What is required »
According to the debenture provisions below, what is the par value per share of the Common Stock of the Corporation?

For all purposes of the Indenture, the foregoing Event of Default shall be
deemed to be an Event of Default described in (a), (b) or (c) of Section 6.01 of
the Indenture.

     (12) The following additional provisions shall be added for the benefit of
the Debentures:

          LIMITED MANDATORY REDEMPTION OBLIGATION.

          (a)  DEFINITIONS.  For purposes of this provision, the following
     definitions shall apply:

               (i)    "Affiliate" of a Person means any other Person
          controlling, controlled by or under common control with such Person,
          either solely with respect to the purchase or other acquisition of
          Common Shares or otherwise.

               (ii)   "Common Shares" means the shares of Common Stock, $4.00
          par value per share, of the Corporation.

               (iii)  "Designated Event" means any one or more of the following,
          which occurs subsequent to December 15, 1986:

                      (A)  (1) the Corporation shall consolidate with or merge
               into any other corporation or convey, transfer or lease all or
               substantially all of its assets to any Person, or (2) any Person
               shall consolidate with or merge into the

                                       -9-



               Corporation pursuant to a transaction in which the Common Shares
               then outstanding are changed or exchanged;

                      (B)  any person (other than the Corporation or any
               Subsidiary) shall purchase or otherwise acquire directly or
               indirectly the beneficial ownership of Common Shares and
               immediately after such purchase or acquisition such Person and
               its Affiliates shall directly or indirectly beneficially own in
               the aggregate twenty percent or more of the Common Shares then
               outstanding;

                      (C)  the Corporation or any Subsidiary shall purchase or
               otherwise acquire directly or indirectly in one or more
               transactions an aggregate of thirty percent or more of the Common
               Shares outstanding on the date immediately prior to the last such
               purchase or other acquisition; or

                      (D)  the Corporation shall make any distribution or
               distributions of cash, property or securities (other than regular
               periodic cash dividends at a rate which is substantially
               consistent with past practice, including with respect to
               increases in dividends, and other than Common Shares or rights to
               acquire Common Shares) to holders of Common Shares, whether by
               means of dividend, reclassification, recapitalization or
               otherwise, having an aggregate, fair market value (as determined
               in good faith by the Board of Directors, whose determination
               shall be conclusive) in excess of an amount equal to (1) thirty
               percent of the fair market value (based on the closing last sale
               price of the Common Shares as reported in the Midwest Edition of
               the WALL STREET JOURNAL) of all of the Corporation's Common
               Shares outstanding on the date immediately prior to the date of
               such distribution (or, if there be more than one, the last such
               distribution), less (2) all amounts expended by the Corporation
               and its Subsidiaries (the amount expended, if other than in cash,
               to be determined in good faith by the Board of Directors, whose
               determination shall be conclusive) to purchase or otherwise
               acquire Common Shares subsequent to December 15, 1986 and prior
               to the date of such distribution (or, if there be more than one,
               the last such distribution).

Extracted data »
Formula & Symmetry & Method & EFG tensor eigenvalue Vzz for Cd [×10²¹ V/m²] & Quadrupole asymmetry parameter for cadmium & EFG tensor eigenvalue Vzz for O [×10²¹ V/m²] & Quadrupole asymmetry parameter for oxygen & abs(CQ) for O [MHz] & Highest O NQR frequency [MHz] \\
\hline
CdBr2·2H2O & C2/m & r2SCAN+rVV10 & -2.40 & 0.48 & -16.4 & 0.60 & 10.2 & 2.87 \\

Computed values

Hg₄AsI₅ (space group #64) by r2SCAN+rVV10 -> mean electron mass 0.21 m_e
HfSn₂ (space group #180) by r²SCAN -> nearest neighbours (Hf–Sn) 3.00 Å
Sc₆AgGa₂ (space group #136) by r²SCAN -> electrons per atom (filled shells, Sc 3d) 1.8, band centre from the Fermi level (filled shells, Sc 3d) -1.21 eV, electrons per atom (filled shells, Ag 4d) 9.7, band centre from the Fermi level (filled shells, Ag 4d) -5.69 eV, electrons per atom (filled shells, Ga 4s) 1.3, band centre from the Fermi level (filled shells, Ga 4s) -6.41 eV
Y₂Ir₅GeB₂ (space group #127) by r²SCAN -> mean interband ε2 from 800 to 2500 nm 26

Response area »
$4.00